Su Hui was married to a major government official, and they were happy together for a time. But then her husband took a concubine. In her grief, Su Hui composed Star Gauge to express her love and to call her husband back.
The text she composed depends upon the fact that, unlike Western languages, Chinese can be read in any direction, not only because of the nature of Chinese characters, but also because characters can operate as any part of speech, depending on context. This fact gave rise to a genre in Chinese poetry of “reversible poems” (hui-wen shih), poems that can be read forward (from top right reading down) or in reverse. Su Hui’s text is the grandest example of this genre. It is a grid of 29 characters by 29 characters, which goes far beyond the simple “reversible” poem, for it allows readings in all directions: horizontal, vertical and diagonal.

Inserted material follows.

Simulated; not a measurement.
{"material": "amorphous Al₀.₇Ti₀.₃O₁.₆₅ on 4H-SiC", "family": "amorphous insulators on GaN and silicon carbide", "design": {"channel": "4H-SiC", "host": "Al", "guest": "Ti", "share": 0.3, "nitrogen": 0}, "what": "one periodic stack of amorphous Al₀.₇Ti₀.₃O₁.₆₅ and 4H-SiC(0001), with two interfaces", "formula": "Al28Ti12C120H24O78Si120", "method": "Quenched from the melt with the learned potential PET-MAD, and partly relaxed in r²SCAN with the channel's inner planes held. The barriers use this stack's line-up, HSE06 edges for the channel, and dielectric-dependent PBE0 edges for the vibrating glass. The channel is two mirrored halves, whose backs are capped with hydrogen and face each other across a gap.", "check_against_measurements": {"summary": "Barriers for holes were compared with 18 photoemission values from three groups, mostly of simple oxides on GaN. A change of insulator within one group's values was 0.63 eV off, against 1.03 eV for predicting no change, but among the metal oxides alone it was hardly better than predicting no change. Barriers for electrons failed the same check (1.6 eV off, no better than no change), and oxynitrides, the interface's own dipole and the other properties are unchecked.", "properties": {"barrier for holes": {"bar": "missed, with an error in a change of 0.63 eV, where 0.5 was allowed and predicting no change gives 1.03", "least_change_taken_as_resolved": "0.65 eV"}}, "failed": {"barrier for electrons": "an error in a change of 1.63 eV, against a bar of 0.50 and 1.60 for predicting no change"}}, "known_limit": "Against 12 measured cases on GaN and SiC, ten of this method's conduction edges were within about 0.8 eV, as often high as low. MgO's was about 3 eV too low, and that of an oxide of Al and Ti 1.5 eV too high. So a change in the barrier for electrons between insulators was no better than predicting none.", "caveats": ["By our own rule, a cell is partly crystallised if its cations' strongest Bragg peak is over half a perfect crystal's. Glassy ones have 0.15 to 0.4 of it, and some lie between.", "The hybrid's gaps of these glasses can miss those of real films by about 2 eV either way. Silica's is 9.9 eV against a measured 8.9 (Afanas'ev and Stesmans, 2000), and MgO's barriers on GaN are 2.3 eV for holes and 0.1 for electrons, against a measured 1.2 and 2.8 (Supardan and colleagues, 2019)."], "why_null": "On GaN, this method put the conduction edge about 3 eV too low for MgO, and 1.5 eV too high for an oxide of Al and Ti, so it gives no barrier for electrons for insulators like those.", "against_photoemission": "This very pair wasn't compared. In the check's Al₂O₃ on 4H-SiC, the insulator's conduction edge over the channel's valence edge is 0.82 eV below one group's measured value, and the barrier for holes is 0.71 eV above one group's measured value. This design may miss by another amount.", "quench_ps": 13.8, "partly_crystallised": false, "strongest_bragg_peak_of_the_cations": 0.257, "barriers_ev": {"electrons": null, "holes": 3.529}, "r2scan_gap_at_one_k_point_ev": 0.928, "largest_force_left_ev_angstrom": 0.552, "structure_from_learned_potential": {"lattice_angstrom": [[9.228, 5.328, 0.0], [-9.228, 5.328, 0.0], [0.0, 0.0, 44.274]], "sites_fractional": [["Si", 0.9997, 0.4999, 0.6188], ["Si", 0.1649, 0.8327, 0.6182], ["Si", 0.993, 0.9967, 0.6207], ["Si", 0.1644, 0.3313, 0.6186], ["Si", 0.3324, 0.6659, 0.618], ["Si", 0.3318, 0.165, 0.6198], ["Si", 0.4962, 0.4999, 0.6188], ["Si", 0.6617, 0.8302, 0.619], ["Si", 0.4972, 0.0017, 0.6204], ["Si", 0.6694, 0.3325, 0.6205], ["Si", 0.8297, 0.6636, 0.6179], ["Si", 0.8303, 0.1668, 0.6187], ["C", 0.1654, 0.6657, 0.6043], ["C", 0.331, 0.9992, 0.6047], ["C", 0.1633, 0.1632, 0.6057], ["C", 0.3301, 0.4985, 0.6042], ["C", 0.4976, 0.8344, 0.6051], ["C", 0.5009, 0.3335, 0.6062], ["C", 0.6641, 0.6654, 0.6042], ["C", 0.8292, 0.9987, 0.6054], ["C", 0.6641, 0.1659, 0.6048], ["C", 0.8331, 0.4983, 0.6047], ["C", 0.9974, 0.8328, 0.6053], ["C", 0.9985, 0.3331, 0.6047], ["Si", 0.1664, 0.6663, 0.5619], ["Si", 0.3331, 1.0, 0.5623], ["Si", 0.166, 0.1657, 0.5627], ["Si", 0.3327, 0.4997, 0.5619], ["Si", 0.4997, 0.834, 0.5624], ["Si", 0.5005, 0.3333, 0.5629], ["Si", 0.6661, 0.6664, 0.562], ["Si", 0.8326, 0.9997, 0.5626], ["Si", 0.6659, 0.1664, 0.5624], ["Si", 0.8331, 0.4992, 0.5622], ["Si", 0.9998, 0.8338, 0.5624], ["Si", 0.9997, 0.3335, 0.5621], ["C", 0.1667, 0.5, 0.548], ["C", 0.3333, 0.8333, 0.548], ["C", 0.1667, 1.0, 0.548], ["C", 0.3333, 0.3333, 0.548], ["C", 0.5, 0.6667, 0.548], ["C", 0.5, 0.1667, 0.548], ["C", 0.6667, 0.5, 0.548], ["C", 0.8333, 0.8333, 0.548], ["C", 0.6667, 1.0, 0.548], ["C", 0.8333, 0.3333, 0.548], ["C", 0.0, 0.6667, 0.548], ["C", 0.0, 0.1667, 0.548], ["Si", 0.1667, 0.5, 0.5052], ["Si", 0.3333, 0.8333, 0.5052], ["Si", 0.1667, 1.0, 0.5052], ["Si", 0.3333, 0.3333, 0.5052], ["Si", 0.5, 0.6667, 0.5052], ["Si", 0.5, 0.1667, 0.5052], ["Si", 0.6667, 0.5, 0.5052], ["Si", 0.8333, 0.8333, 0.5052], ["Si", 0.6667, 1.0, 0.5052], ["Si", 0.8333, 0.3333, 0.5052], ["Si", 0.0, 0.6667, 0.5052], ["Si", 0.0, 0.1667, 0.5052], ["C", 0.1667, 0.6667, 0.491], ["C", 0.3333, 0.0, 0.491], ["C", 0.1667, 0.1667, 0.491], ["C", 0.3333, 0.5, 0.491], ["C", 0.5, 0.8333, 0.491], ["C", 0.5, 0.3333, 0.491], ["C", 0.6667, 0.6667, 0.491], ["C", 0.8333, 0.0, 0.491], ["C", 0.6667, 0.1667, 0.491], ["C", 0.8333, 0.5, 0.491], ["C", 0.0, 0.8333, 0.491], ["C", 0.0, 0.3333, 0.491], ["Si", 0.1667, 0.6667, 0.4483], ["Si", 0.3333, 0.0, 0.4483], ["Si", 0.1667, 0.1667, 0.4483], ["Si", 0.3333, 0.5, 0.4483], ["Si", 0.5, 0.8333, 0.4483], ["Si", 0.5, 0.3333, 0.4483], ["Si", 0.6667, 0.6667, 0.4483], ["Si", 0.8333, 0.0, 0.4483], ["Si", 0.6667, 0.1667, 0.4483], ["Si", 0.8333, 0.5, 0.4483], ["Si", 0.0, 0.8333, 0.4483], ["Si", 0.0, 0.3333, 0.4483], ["C", 1.0, 0.5, 0.4343], ["C", 0.1667, 0.8333, 0.4343], ["C", 0.0, 0.0, 0.4343], ["C", 0.1667, 0.3333, 0.4343], ["C", 0.3333, 0.6667, 0.4343], ["C", 0.3333, 0.1667, 0.4343], ["C", 0.5, 0.5, 0.4343], ["C", 0.6667, 0.8333, 0.4343], ["C", 0.5, 1.0, 0.4343], ["C", 0.6667, 0.3333, 0.4343], ["C", 0.8333, 0.6667, 0.4343], ["C", 0.8333, 0.1667, 0.4343], ["Si", 1.0, 0.5, 0.3915], ["Si", 0.1667, 0.8333, 0.3915], ["Si", 0.0, 0.0, 0.3915], ["Si", 0.1667, 0.3333, 0.3915], ["Si", 0.3333, 0.6667, 0.3915], ["Si", 0.3333, 0.1667, 0.3915], ["Si", 0.5, 0.5, 0.3915], ["Si", 0.6667, 0.8333, 0.3915], ["Si", 0.5, 1.0, 0.3915], ["Si", 0.6667, 0.3333, 0.3915], ["Si", 0.8333, 0.6667, 0.3915], ["Si", 0.8333, 0.1667, 0.3915], ["C", 0.1667, 0.6667, 0.3772], ["C", 0.3333, 0.0, 0.3772], ["C", 0.1667, 0.1667, 0.3772], ["C", 0.3333, 0.5, 0.3772], ["C", 0.5, 0.8333, 0.3772], ["C", 0.5, 0.3333, 0.3772], ["C", 0.6667, 0.6667, 0.3772], ["C", 0.8333, 0.0, 0.3772], ["C", 0.6667, 0.1667, 0.3772], ["C", 0.8333, 0.5, 0.3772], ["C", 0.0, 0.8333, 0.3772], ["C", 0.0, 0.3333, 0.3772], ["H", 0.1667, 0.6667, 0.3531], ["H", 0.3333, 0.0, 0.3531], ["H", 0.1667, 0.1667, 0.3531], ["H", 0.3333, 0.5, 0.3531], ["H", 0.5, 0.8333, 0.3531], ["H", 0.5, 0.3333, 0.3531], ["H", 0.6667, 0.6667, 0.3531], ["H", 0.8333, 0.0, 0.3531], ["H", 0.6667, 0.1667, 0.3531], ["H", 0.8333, 0.5, 0.3531], ["H", 0.0, 0.8333, 0.3531], ["H", 0.0, 0.3333, 0.3531], ["Si", 0.0044, 0.5081, 0.0001], ["Si", 0.1665, 0.8435, 0.9984], ["Si", 0.0014, 0.006, 0.0014], ["Si", 0.168, 0.3435, 0.002], ["Si", 0.3361, 0.6718, 0.001], ["Si", 0.3352, 0.1792, 0.9966], ["Si", 0.5029, 0.5045, 0.0006], ["Si", 0.6697, 0.8392, 0.0015], ["Si", 0.5075, 0.009, 0.9966], ["Si", 0.6781, 0.3421, 0.9992], ["Si", 0.8356, 0.6727, 0.0011], ["Si", 0.8401, 0.1761, 0.9992], ["C", 0.17, 0.6754, 0.013], ["C", 0.3377, 0.0095, 0.0108], ["C", 0.169, 0.1743, 0.0139], ["C", 0.3366, 0.5058, 0.0155], ["C", 0.5014, 0.84, 0.0139], ["C", 0.5055, 0.3381, 0.0126], ["C", 0.6687, 0.6709, 0.015], ["C", 0.8356, 0.0078, 0.0142], ["C", 0.6717, 0.1718, 0.0134], ["C", 0.8396, 0.5085, 0.0147], ["C", 0.0018, 0.8399, 0.0151], ["C", 0.0015, 0.3409, 0.0151], ["Si", 0.1671, 0.6684, 0.0565], ["Si", 0.3345, 0.0022, 0.0552], ["Si", 0.1676, 0.1679, 0.0567], ["Si", 0.3341, 0.501, 0.0575], ["Si", 0.4999, 0.8348, 0.0566], ["Si", 0.5008, 0.3335, 0.056], ["Si", 0.6668, 0.667, 0.0572], ["Si", 0.8335, 0.0016, 0.057], ["Si", 0.6672, 0.167, 0.0562], ["Si", 0.8344, 0.5012, 0.057], ["Si", 0.0005, 0.8343, 0.0571], ["Si", 0.9996, 0.3343, 0.0573], ["C", 0.1667, 0.5, 0.071], ["C", 0.3333, 0.8333, 0.071], ["C", 0.1667, 1.0, 0.071], ["C", 0.3333, 0.3333, 0.071], ["C", 0.5, 0.6667, 0.071], ["C", 0.5, 0.1667, 0.071], ["C", 0.6667, 0.5, 0.071], ["C", 0.8333, 0.8333, 0.071], ["C", 0.6667, 1.0, 0.071], ["C", 0.8333, 0.3333, 0.071], ["C", 0.0, 0.6667, 0.071], ["C", 0.0, 0.1667, 0.071], ["Si", 0.1667, 0.5, 0.1137], ["Si", 0.3333, 0.8333, 0.1137], ["Si", 0.1667, 1.0, 0.1137], ["Si", 0.3333, 0.3333, 0.1137], ["Si", 0.5, 0.6667, 0.1137], ["Si", 0.5, 0.1667, 0.1137], ["Si", 0.6667, 0.5, 0.1137], ["Si", 0.8333, 0.8333, 0.1137], ["Si", 0.6667, 1.0, 0.1137], ["Si", 0.8333, 0.3333, 0.1137], ["Si", 0.0, 0.6667, 0.1137], ["Si", 0.0, 0.1667, 0.1137], ["C", 0.1667, 0.6667, 0.128], ["C", 0.3333, 0.0, 0.128], ["C", 0.1667, 0.1667, 0.128], ["C", 0.3333, 0.5, 0.128], ["C", 0.5, 0.8333, 0.128], ["C", 0.5, 0.3333, 0.128], ["C", 0.6667, 0.6667, 0.128], ["C", 0.8333, 0.0, 0.128], ["C", 0.6667, 0.1667, 0.128], ["C", 0.8333, 0.5, 0.128], ["C", 0.0, 0.8333, 0.128], ["C", 0.0, 0.3333, 0.128], ["Si", 0.1667, 0.6667, 0.1706], ["Si", 0.3333, 0.0, 0.1706], ["Si", 0.1667, 0.1667, 0.1706], ["Si", 0.3333, 0.5, 0.1706], ["Si", 0.5, 0.8333, 0.1706], ["Si", 0.5, 0.3333, 0.1706], ["Si", 0.6667, 0.6667, 0.1706], ["Si", 0.8333, 0.0, 0.1706], ["Si", 0.6667, 0.1667, 0.1706], ["Si", 0.8333, 0.5, 0.1706], ["Si", 0.0, 0.8333, 0.1706], ["Si", 0.0, 0.3333, 0.1706], ["C", 1.0, 0.5, 0.1847], ["C", 0.1667, 0.8333, 0.1847], ["C", 0.0, 0.0, 0.1847], ["C", 0.1667, 0.3333, 0.1847], ["C", 0.3333, 0.6667, 0.1847], ["C", 0.3333, 0.1667, 0.1847], ["C", 0.5, 0.5, 0.1847], ["C", 0.6667, 0.8333, 0.1847], ["C", 0.5, 1.0, 0.1847], ["C", 0.6667, 0.3333, 0.1847], ["C", 0.8333, 0.6667, 0.1847], ["C", 0.8333, 0.1667, 0.1847], ["Si", 1.0, 0.5, 0.2275], ["Si", 0.1667, 0.8333, 0.2275], ["Si", 0.0, 0.0, 0.2275], ["Si", 0.1667, 0.3333, 0.2275], ["Si", 0.3333, 0.6667, 0.2275], ["Si", 0.3333, 0.1667, 0.2275], ["Si", 0.5, 0.5, 0.2275], ["Si", 0.6667, 0.8333, 0.2275], ["Si", 0.5, 1.0, 0.2275], ["Si", 0.6667, 0.3333, 0.2275], ["Si", 0.8333, 0.6667, 0.2275], ["Si", 0.8333, 0.1667, 0.2275], ["C", 0.1667, 0.6667, 0.2417], ["C", 0.3333, 0.0, 0.2417], ["C", 0.1667, 0.1667, 0.2417], ["C", 0.3333, 0.5, 0.2417], ["C", 0.5, 0.8333, 0.2417], ["C", 0.5, 0.3333, 0.2417], ["C", 0.6667, 0.6667, 0.2417], ["C", 0.8333, 0.0, 0.2417], ["C", 0.6667, 0.1667, 0.2417], ["C", 0.8333, 0.5, 0.2417], ["C", 0.0, 0.8333, 0.2417], ["C", 0.0, 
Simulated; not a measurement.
{"molecule": "Ni(MeCp)F", "what": "How fluoro(methylcyclopentadienyl)nickel ionises, takes up an electron and breaks into ions, in the gas", "formula": "C6H7FNi", "ligands": {"MeCp": "methylcyclopentadienyl"}, "about": "Each species is calculated as one molecule in vacuum, in its lowest form found. Molecules are chosen to fill series, and some have never been made.", "series": ["The ions of NiFX, in the gas", "The ions of Ni(MeCp)X, in the gas", "The ions of Ni(MeCp)₂₋ₙFₙ, in the gas", "Ions by the loss of X from NiFX, in the gas", "Ions by the loss of MeCp from Ni(MeCp)X, in the gas", "Ions by the loss of F from NiFX, in the gas", "Ions by the loss of X from Ni(MeCp)X, in the gas"], "method": {"program": "PySCF 2.15.1, with density fitting. Our own code converges most of its orbitals, by direct minimisation, moves the atoms, and does some of its sums in a faster order.", "structures": "Relaxed in ωB97X-D3(BJ) and def2-TZVP (def2-SVP on C and H past 12 atoms), with core potentials beyond Kr, and with diffuse s and p functions for an anion. Differences of its forces gave the harmonic vibrations.", "search": "A neutral's shapes, conformers and spins were searched with the learned potential OrbMol-v2, and then with DFT. Each ion was relaxed in its likely spins, first in def2-SVP, from the neutral's structure, from forms that the potential proposed and, with up to 8 atoms, from stretched and bent ones. It's the lowest form that any start reached, even if its bonds changed. Other isomers weren't searched for, and may lie lower.", "energies": "Differences of single points on those structures, with all electrons and scalar relativity (X2C), in x2c-TZVPPall with diffuse s, p and d functions (on H, x2c-TZVPall with a diffuse s). Each electronic state is the lowest found in ωB97X-D3(BJ), and the other methods start from it. Open shells are unrestricted, and so is a singlet where that was found to lower it. The main method is ωB97M-V, whose VV10 term is added after convergence, and B2GP-PLYP is a double hybrid. Each species has the spin that is lowest in ωB97M-V, unless all three other functionals put another lower. PBE0, and r²SCAN more so, tend to spread a hole or an extra electron too widely, which makes such ions too stable. An anion counts only if it holds its electron, in ωB97M-V and at its own structure, since the energy of one that doesn't depends on the basis.", "shared_terms": "Every method's value includes the same spin–orbit shift, from two-component X2C with Boettger's screening, in a split-valence basis, with 30% exact and 70% non-collinear Slater exchange, whose spin part is scaled where a transition metal's spin would otherwise change. In tests that scaling itself lowered a state by up to 0.14 eV (2% of an ionisation energy), and which states had it isn't recorded. The shift can also miss much of a degenerate level's lowering, which matters most in small radicals of heavy metals. Adiabatic values and thresholds are for 0 K, with the same unscaled zero-point energies. Vertical ones have none. An affinity is positive where the anion lies below the neutral.", "neutrals_whose_search_was_refined_in_PBE0-D3(BJ)_in_dft": ["Ni(MeCp)F", "NiF", "MeCp", "Ni(MeCp)"]}, "checks_against_measurements": ["On 24 measured vertical ionisation energies of transition metals' compounds (d⁰ and d¹⁰ halides and oxides, metallocenes and two carbonyls), ωB97M-V is off by a mean of 0.22 eV (2.3%), which passes the limit of 5% that was set beforehand, as do its trends. It had no case like this one, so this counts as unchecked.", "On 23 measured adiabatic ionisation energies of transition metals' compounds (small oxides, carbonyls, Cp compounds and three monofluorides), ωB97M-V is off by a mean of 0.22 eV (2.9%), which passes the limit of 5% that was set beforehand, as do its trends. It had no case like this one, so this counts as unchecked.", "On 35 measured adiabatic electron affinities of transition metals' compounds (mostly oxides and carbonyls, with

The poem is especially striking and original in that it is not only a literary text, but a piece of visual art as well. In this case, the visual object is the very image of obsession. Below is a facsimile of the lost original:
The red section is made up of 7-character segments, all of which can be read in either direction. This is the armature of the poem, the structural feature that relates the poem to the armillary-sphere (the hsüan-chi of the poem’s title), an instrument used to gauge the movements of the stars. The meridians of the poem’s armature correspond to these rings of the armillary-sphere. The 7-character segments of the armature can be read in any order, so long as the reader follows the 7-character quatrain form. That is, at the end of each 7-character segment, which corresponds to a poetic line, you encounter a junction of meridians and can choose which direction to go. You can begin anywhere, and the poem ends after four lines have been chosen. This generates 2848 possible poems.
Text-blocks in the squares within the red armature make up the interior of the poem. Each color-region is read according to slightly different patterns. The poem length is either 6 or 12 lines. How it is read is limited only by the requirement that applies to all areas of the poem: the second line of every couplet must rhyme. Rhyme words are placed in this 6-character by 6-character grid so that the readings are all completely strange. For instance, one of the translations reads from top left horizontally to the right, then drops down a line and reads horizontally to the left, and continues snaking down the grid to end at the bottom right. Another possibility is the exact reverse of that reading.
Indeed, this is how Su Hui herself described the text: “… it lingers aimlessly, twisting and turning . . . .” There are at least 34 possible poems in this one text block. And the entire poem has something over 3000 poems!